Local heroes to be honoured through a new Civic Honours scheme.
The borough is not short of local heroes. Ealing’s people – our diverse communities, our businesses and entrepreneurs, our volunteers, our sportspeople and our artists make this a fabulous place to live.
So, Ealing Council is changing the way that it honours people in the borough and is calling on all residents to nominate people who have made a difference to others through their work, achievements or volunteering.
That could be an athlete, sportsperson, or musician who’s from the borough and who’s been very successful, or an everyday hero who works to support their community and make Ealing a great place to live.
The existing Freedom of the Borough Committee has become the Civic Honours Committee and will review submissions and recommend honours. The Representative Deputy Lieutenant in the borough has agreed to play a role in this process to broaden its scope by bringing in the expertise and local knowledge of the King’s representative in the borough.
“It is especially timely to introduce this new scheme during Black History Month,” said Councillor Peter Mason, the leader of Ealing Council. “A month in which we recognise and celebrate those whose voices are often ignored, marginalised or unheard.
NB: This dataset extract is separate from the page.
Estimates, from a fitted model

The ML-estimated lattice constant a of Mn4Co3SrO12 [Im-3] lies near 0.720 nm.
The ML-estimated lattice constant a of KHgPO4 [P-421m] lies near 0.3985 nm.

Changing the way we do Civic Honours ensures that we hear those local voices loud and clear, celebrate them, their achievements and the way they represent us.”
To ensure that a wide range of potential nominees are proposed from across the community, residents are being asked to nominate those they feel have made a significant contribution. The committee will consider all nominations and provide a shortlist with recommendations for the award to be considered. That might be for Freedom of the Borough, which the council awarded in 2022 to England footballer Bukayo Saka, the naming of a road or building after someone, or making them an Alder of the borough.
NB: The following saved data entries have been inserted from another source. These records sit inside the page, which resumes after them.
- Ni8N (Fm-3m): ML-r2SCAN P-wave velocity VP 6.0 km s⁻¹
- NaGaSi2Pb6O16 (P2_1): ML-r2SCAN P-wave velocity VP 4.2 km s⁻¹
- YNi4P3 (P4/mmm): ML-r2SCAN P-wave velocity VP 6.5 km s⁻¹
- Ba8Hf2Bi4Se19 (P2_1): ML-r2SCAN+rVV10 P-wave velocity VP 3.3 km s⁻¹
- La3SiIrPt2O7 (P4/nmm): ML-r2SCAN P-wave velocity VP 5.0 km s⁻¹
- La2(SeO3)3 (P6_3/m): ML-r2SCAN P-wave velocity VP 3.1 km s⁻¹
- Zr5ScFe2Ge2Sb4 (P3m1): ML-r2SCAN P-wave velocity VP 5.2 km s⁻¹
- Nb2Rh2MgSb (I-42d): ML-r2SCAN P-wave velocity VP 5.4 km s⁻¹
- FeMg2Ti3(PO4)6 (P1): ML-r2SCAN+U P-wave velocity VP 7.9 km s⁻¹
- Cr15Rh (Pm-3m): ML-r2SCAN P-wave velocity VP 6.0 km s⁻¹
- LaY2Bi6 (P6/mmm): ML-r2SCAN P-wave velocity VP 2.8 km s⁻¹
- BaIrSi2 (Cmcm): ML-r2SCAN P-wave velocity VP 4.4 km s⁻¹
- Ga3As (Pm-3n): ML-r2SCAN P-wave velocity VP 3.9 km s⁻¹
- Sr2Rh2Ru (P3m1): ML-r2SCAN P-wave velocity VP 3.6 km s⁻¹
- NaFe10Bi6Au (Fd-3m): ML-r2SCAN P-wave velocity VP 3.4 km s⁻¹
- RhSbS (Pca2_1): ML-r2SCAN P-wave velocity VP 5.6 km s⁻¹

For nominations that identify someone whose impact has gone beyond the borough, the committee will consider applying for a national honour (like a CBE or OBE) through the national honours process.
Not something that sits on the mantlepiece
But nominees don’t have to have made grand contributions, they could also simply have worked hard locally to make a positive difference to the lives of their community. Nominees can be alive, or those who have passed away.
Councillor Mason continued: “We don’t want these awards to be something that sits on the mantlepiece, we want some of them to be out there in the world. With that in mind, we have decided to name 2 of the new buildings being built as part of our council homebuilding programme after Edna Wilkie and Magdalen Carter.
“Both Edna and Magdalen committed their lives to their local communities, and both independently set up supplementary school classes for children, in particular of Caribbean heritage, supporting hundreds of young people in the borough.
“They were remarkable women, and we are proud to be able to acknowledge and remember them in this way.”
The committee will also identify recipients of the Mayor’s Award. Recipients of this award will receive a certificate which will be presented to them by the Mayor of Ealing. These may be identified from the list of potential nominees for Freedom of the Borough status or nominated directly by the mayor’s office for services to the borough.
To nominate someone please fill in the form available on the council’s website.